Will Carbon replace Silicon in Transistors and Computers?

Sept. 29, 2020
Researchers develop carbon wire to complete the toolbox needed for carbon-based circuits.

A team of scientists at the University of California, Berkeley have created a metallic wire made entirely of carbon, setting the stage for research into carbon-based transistors and computers. Carbon-based transistors could boost computer speed by more than a thousandfold and reduce power consumption.

The team has been working for several years on making semiconductors and insulators from graphene nanoribbons—narrow, one-dimensional strips or ribbons of atom-thick graphene composed of carbon atoms in an interconnected hexagonal pattern. The metallic nanoribbons are assembled from smaller building blocks, with each block contributing an electron to flow along the nanoribbon. These are created chemically then arranged and and imaged on flat surfaces using a scanning tunneling microscope.

Heat was applied to induce the building locks molecules to chemically react and join together. The resulting graphene nanoribbon could be used to move conducting electrons between semiconducting nanoribbons in an all-carbon transistor.

There are other carbon-based materials that can be metallic, such as 2D sheets of graphene and carbon nanotubes. But shaping 2D sheets of graphene into nanometer scale strips spontaneously turns them into semiconductors or insulators. And carbon nanotubes, which are good conductors, cannot be transformed into wires with the same precision and reproducibility as carbon nanoribbons.

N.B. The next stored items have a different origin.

monoclinic In2AsSb (space group C2/m) / r2SCAN / volume per atom 26 Å3/atom
orthorhombic Co4AlIn2Ge (space group Pmmm), (001) plane strained biaxially by +1.5% / r2SCAN / volume per atom 14 Å3/atom
rhombohedral Zr2FeAl3 (space group R-3m) / r2SCAN / volume per atom 17 Å3/atom
tetragonal Ag2Cu2TiTe4 (space group I-42m), (001) plane strained biaxially by +1.5% / r2SCAN / volume per atom 27 Å3/atom
tetragonal La4Pd2Zn2BC (space group I4/mmm), under uniaxial strain of +1.2% in the [100] direction / r2SCAN+SOC / volume per atom 23 Å3/atom
L12 Ni3In / HSE06 / volume per atom 13 Å3/atom
tetragonal Co2PtNi (space group I4/mmm), (100) plane strained biaxially by -2% / PET-OMat-S (machine-learned potential) / volume per atom 12 Å3/atom
trigonal SnSi5 (space group P3m1), (0001) plane strained biaxially by +3% / r2SCAN / volume per atom 23 Å3/atom
CsNaH2 (space group R3m) / SCAN / volume per atom 22 Å3/atom
monoclinic Y4SeS3Te2 (space group C2) / SevenNet-l3i5 (machine-learned potential) / volume per atom 31 Å3/atom
Hf4LiCu (space group Cmmm) / r2SCAN / volume per atom 19 Å3/atom
orthorhombic Ta5Sn (space group Cmmm) / r2SCAN / volume per atom 18 Å3/atom
1T-niobium diselenide, under uniaxial strain of -0.75% in the [1-100] direction / optPBE-vdW / volume per atom 23 Å3/atom [measured: unstrained NbSe2 (P-6m2): volume 21.56 Å³/atom (diffraction)]
orthorhombic silicon disulfide (space group Pna21), (001) plane strained biaxially by +1.5% / SCAN+rVV10 / volume per atom 22 Å3/atom [measured: unstrained SiS2 (I-42d): volume 21.34 Å³/atom (diffraction)]
orthorhombic In3GaP3As (space group Amm2), (001) plane strained biaxially by +2% / r2SCAN / volume per atom 25 Å3/atom
tetragonal aluminum antimonide (space group P42/mnm), under uniaxial strain of -0.5% in the [110] direction / HSE06 / volume per atom 31 Å3/atom [measured: unstrained AlSb (F-43m): volume 28.86 Å³/atom (diffraction)]
RhCu2Ga (space group P4/mmm) / r2SCAN / volume per atom 13 Å3/atom
rhombohedral CaPdAgZn (space group R3m) / WC / volume per atom 20 Å3/atom
K2ZrTaO6 (space group Fm-3m) / SCAN+rVV10 / volume per atom 14 Å3/atom
cubic TiZrMo4 (space group F-43m) / MS2 / volume per atom 17 Å3/atom
rhombohedral HgSc4As4Se (space group R3m), under uniaxial strain of -3% in the [11-20] direction / r2SCAN / volume per atom 28 Å3/atom
orthorhombic Cd5S2Se2Te (space group Imm2) / Stillinger-Weber (force field) / volume per atom 28 Å3/atom
monoclinic Al2Se5 (space group C2/m), under uniaxial strain of -2% in the [010] direction / SevenNet-0+D3(BJ) (machine-learned potential) / volume per atom 25 Å3/atom
monoclinic Zn5Se3STe (space group Cm), (001) plane strained biaxially by -1% / PBEsol / volume per atom 22 Å3/atom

Crystal & Symmetry & Case & Functional & Remark & Calculated Eg [eV] & expt. \\
\hline
zinc-blende GaSb & F-43m & +1.2% shear strain between [001] and [110] & PBE0 & - & 1.41 & unstrained GaSb (sphalerite, F-43m): band gap = 0.72 eV (at Γ) \\
IrPd & P-6m2 & - & DFT-r2SCAN & - & 0.00 & - \\
Sr2LaFeO6 & Fm-3m & - & DFT-r2SCAN & not the ground state & 1.08 & - \\
CuHg2GaTe4 & I-42m & - & DFT-r2SCAN & doubtful: the gap is so narrow that the bands may be crossed or inverted & 0.04 & - \\
ZrCuZn2 & F-43m & on the lattice of ZrAuZn2 & rSCAN & - & 0.00 & - \\
hexagonal Ni2Ge & P6_3/mmc & biaxially strained by -0.5% in the (11-20) plane & HISS & - & 0.00 & - \\
trigonal Ca2CuZn6 & P-3m1 & - & DFT-PBEsol & - & 0.00 & - \\
orthorhombic MgY2Rh2 & Immm & - & DFT-HSE06 & - & 0.00 & - \\
Ag2CdO4 & I41/a & - & DFT-r2SCAN & - & 1.11 & - \\
trigonal V2SSeTe2 & P3m1 & - & PBEsol+DMFT & - & 0.00 & - \\
chalcopyrite CuGaSe2 & I-42d & - & optB88-vdW & - & 0.30 & band gap = 1.63 eV \\
monoclinic K2Li2Cd2Se3S & C2 & at the lattice parameters of Rb2Li2Cd2Se3S & DFT-HSE06 & - & 2.44 & - \\
BaAgSb & P63/mmc & - & LAK & - & 0.32 & - \\
tetragonal AlB2As3 & I-4m2 & under 7.5 GPa pressure & DFT-HSE06 & - & 1.21 & - \\
monoclinic CaTi2S5 & C2 & - & r2SCAN0 & - & 1.72 & - \\
rhombohedral KN3 & R-3m & - & DFT-HSE06 & - & 5.45 & - \\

Calculations on AgZnAlF6 (P-31c, trigonal) with DFT (r2SCAN) yield an ε_inf of 2.22, a phonon contribution to the static permittivity of 3.71, an optical refractive index of 1.49, a birefringence δ of 0.019, a reflectance R (hν < E_g) of 0.039 and a clamped-ion polarisability of 8.14 Å³ per formula unit.

Calculations on InSbSe4 (P2/m) with r2SCAN+rVV10 yield a mean vibrational frequency of 131 cm-1, a Debye temperature from the mean phonon frequency of 252 K, a largest phonon band gap of 0 cm-1, a ZPVE of 24.4 meV/atom and a specific heat at constant volume at 298 K of 0.261 kJ/(kg K).

With hybrid DFT (HSE06), we obtain for Cs2Mn(SO4)F3 (P21/c, monoclinic) an ε_inf of 2.38, an optical refractive index of 1.54, a birefringence δ of 0.046, a reflectance R (hν < E_g) of 0.045 and a clamped-ion polarisability of 15.0 Å³ per formula unit.

Calculations on Co7Ir (Fm-3m, cubic) with DFT (r2SCAN) yield an average linear thermal expansion coefficient at 300 K of 7.8 ppm/°C, a linear thermal expansivity α averaged over the range 300–1000 K of 8.0 ppm/°C, a full-QHA average linear expansion coefficient α at 300 K of 8.0 ppm/°C, an electronic thermal expansion coefficient α_el of -0.2 ppm/°C, a mean Gruneisen coefficient γ(300 K) of 1.42 and a thermal pressure coefficient at 300 K of 4.9 MPa/K.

Graphene, which is pure carbon, is a leading contender for these next-generation, carbon-based computers. Narrow strips of graphene are primarily semiconductors. The challenge is to make them act as conductors and insulators so that transistors and processors could all be made of carbon. Carbon-based computers should switch many times faster than silicon versions and use only a fraction of the power.